Given text Start Marker

A one-way ANOVA for Ability Spreadsheet

[Database Administrator]

Sub Oneway()
'One-way ANOVA with unbalanced treatment groups
'Data are expected to be organized as variables in columns
' rows - cases
'The first row of the selected data block should be text = names of
treatments

Dim IntRawDatRows
Dim IntRawDatCols

set RawDat = Selection

intRawDatRows = GetnumRows(RawDat.Address)
intRawDatCols = RawDat.Count / intRawDatRows

Redim dblDat(intRawDatCols, intRawDatRows - 1)
Redim strTreatNam(intRawDatCols)
Redim dblReplicates(intRawDatCols)

Given text End Marker

**What to work on:**
Check each statement against the text on a one-way ANOVA for Ability Spreadsheet. Answer yes or no for each, and quote the words of the text that decide it.
(a) The treatment groups have to be balanced.
(b) Variables are expected to be organized in columns.
(c) The first row of the selected data block should hold numbers.

Raw data Start Marker

crystal; space group; system; theory; remark; surface energy σ [J/m²]
cristobalite-type boron arsenate (100) surface; I-4, tetragonal; 9.0 Å thick film; PET-OMat-S (machine-learned potential); -; 1.33
GaBNSb; P3m1; (11-20) surface, 5.2 Å film; DFT (PBE); doubtful: it includes the strain energy of another functional's geometry; 0.35
TiBrCl; P4/nmm; (100) surface, 4.6 Å film; DFT (PBEsol); doubtful: it includes the strain energy of another functional's geometry; 0.28
WNb; Cmmm; (010) surface, 13.7 Å film; DFT (r2SCAN); doubtful: it includes the strain energy of another functional's geometry; 2.79
Heusler SnCo₂Zr (110) surface; -; 8.8 Å thick film; PET-OMat-S (machine-learned potential); -; 1.50
TaTiC₂ (11-20) surface; R-3m, rhombohedral; 9.3 Å thick film; DFT (r2SCAN); -; 3.80
InGaN2; Pmn21; (100) surface, 10.0 Å film; DFT (PBEsol); -; 1.41
ZnSiN2; P3m1; (11-20) surface, 4.6 Å film; DFT (PBEsol); -; 1.49
Cd3SeTe2; Imm2; (100) surface, 6.8 Å film; WC; doubtful: it includes the strain energy of another functional's geometry; 0.33
Pb4SnSe5; I4/mmm; (100) surface, 8.6 Å film; r2SCAN+rVV10; doubtful: it includes the strain energy of another functional's geometry; 0.42
CrNaSe₂ (11-20) surface; R-3m, rhombohedral; 7.4 Å thick film; PET-OMat-S (machine-learned potential); -; 0.59
ScNbO4; Pmn21; (100) surface, 5.1 Å film; DFT (PBEsol); -; 0.96
NiCo₂Ti₃Si₃ (110) surface; Amm2, orthorhombic; 5.2 Å thick film; DFT (r2SCAN); doubtful: it includes the strain energy of another functional's geometry; 2.74
cesium iodide (001) surface; Fm-3m, cubic; 15.6 Å thick film; DFT (LDA); -; 0.11
ZrCdN₂ (10-10) surface; R-3m, rhombohedral; 5.7 Å thick film; PET-MAD-S 1.6 (machine-learned potential); -; 2.08
Sn₈CuAu (010) surface; C222, orthorhombic; 17.4 Å thick film; DFT (r2SCAN); doubtful: it includes the strain energy of another functional's geometry; 0.41
Pd₂ScNa (110) surface; P4/mmm, tetragonal; 6.8 Å thick film; PET-OMAD-S (machine-learned potential); -; 0.95
PdMnTe₂ (10-10) surface; P-3m1, trigonal; 10.7 Å thick film; DFT (PBEsol); -; 0.55
Ga2PBi; R3m; (11-20) surface, 4.2 Å film; DFT (PBE); -; 0.24
Hg₂MgTe₃ (100) surface; I-4m2, tetragonal; 9.2 Å thick film; SevenNet-l3i5 (machine-learned potential); -; 0.14
MoTi (010) surface; Cmmm, orthorhombic; 11.7 Å thick film; DFT (PBE); -; 2.18
KCsSiF₆ (110) surface; F-43m, cubic; 9.1 Å thick film; PET-MAD-S 1.6 (machine-learned potential); -; 0.17
Al₃NiPt (11-20) surface; P3m1, trigonal; 8.2 Å thick film; SevenNet-0 (machine-learned potential); -; 1.10
orthorhombic diiron nitride (001) surface; -; 4.7 Å thick film; DFT (PBEsol); doubtful: it includes the strain energy of another functional's geometry; 1.88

Raw data End Marker

**Answer space:**
(a) No: "One-way ANOVA with unbalanced treatment groups".
(b) Yes: "Data are expected to be organized as variables in columns".
(c) No: "The first row of the selected data block should be text".